**Text under study:**
- Opening Delimiter -

While the ECJ Opinion concluded that the current draft agreement
was incompatible with EU law it did not say that extending the
powers of the ECJ under Article 262 TFEU was the only solution.
In fact the Opinion stated that extending ECJ powers was not the
only conceivable way of creating a unified patent court. Therefore
the Government took the view that the ECJ Opinion did not prevent
the UK from agreeing the Council Decision on 10 March.
"The Hungarian Presidency had originally planned
to agree implementing legislation at the Competitiveness Council
on 30 May. This would have required the Commission to have proposed
implementing legislation on the unitary patent and the language
regime by the end of March. That did not happen and I understand
that the Commission is expected to make substantive proposals
on implementing legislation later this month. As a result the
Council working group discussion planned for April has been postponed.

- Closing Delimiter -

**What you are asked to do:**
According to the text under study, on what date had the Hungarian Presidency originally planned to agree implementing legislation at the Competitiveness Council?

**Data below:**
- Opening Delimiter -

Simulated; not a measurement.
{"formula": "KNaUBr6", "space_group": "P-31c", "property": "magnetic ground state among collinear orders", "method": {"name": "r²SCAN+U (U = 1 eV on uranium)", "program": "dft", "known_error": "On oxides and halides of Ce and uranium we have tested it on only two measured magnets, which are too few to give its error."}, "notes": ["The moments are spins alone, and a site's is that within a sphere whose radius is about 0.4 of its atom's shortest bond.", "The values with spin–orbit coupling rest on a further run, with no atom moved and the spins started along c. All the others leave it out. A small change in an actinide's spin doesn't show that the coupling matters little.", "The moments on uranium are the spins alone, without the orbital moment, which opposes the spin and is usually as large or larger. The real moments on uranium, and their order, may be quite different, or they may vanish.", "This is the lowest state found from seven collinear starts.", "In our tests on UO₂, CeO₂ and CeF₃, the gap in r²SCAN+U was about 1 to 3 eV too narrow (against the measured gaps in Chen and Kaltsoyannis, J. Phys. Chem. C 126, 11426, 2022; Lukens et al., Chemical Science, 2023; and Itoh et al., Journal of Luminescence, 2009).", "With spin–orbit coupling a gap in r²SCAN+U is usually too narrow, so it needn't be nearer the real one than the gap without."], "caution": "Some of these results are doubtful; see the notes after them.", "structure": {"cell": {"a": 7.438, "c": 14.072}, "sites": [["K", "2b", 0, 0, 0], ["Na", "2c", "1/3", "2/3", 0.25], ["U", "2d", "2/3", "1/3", 0.25], ["Br", "12i", 0.0176, 0.3726, 0.6341]], "relaxed_in": "r²SCAN+U (U = 1 eV on uranium)", "starting_structure": "a calculated one from the Alexandria database"}, "values": {"magnetic_order": "ferromagnetic", "kind_of_order_is_decided_in_this_method": false, "net_moment_μB_per_formula_unit": 2.0, "magnetisation_T": 0.069, "site_moments_μB": {"U": 1.97}, "with_spin_orbit": {"sizes_of_spin_moments_μB": {"U": 1.85}, "net_spin_moment_μB_per_formula_unit": 1.9}, "without_it_on_the_same_k_points": {"sizes_of_spin_moments_μB": {"U": 1.97}, "net_spin_moment_μB_per_formula_unit": 2.0}}, "ground_state": {"method": "r²SCAN+U", "program": "dft", "energy_above_hull_meV_per_atom": 7}, "notes_on_the_results": {"notes": ["The magnetic order is undecided, since the lowest states are too close to rank with confidence. One of them has opposed spins and no net moment, and the values are for another. The spins lie 7.4 Å or more apart and hardly couple, so they would be paramagnetic at all but the lowest temperatures.", "The electrons with a U may settle in several states, and this is the lowest that a search found in this cell."]}}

- Closing Delimiter -

**Answer to the problem:**
30 May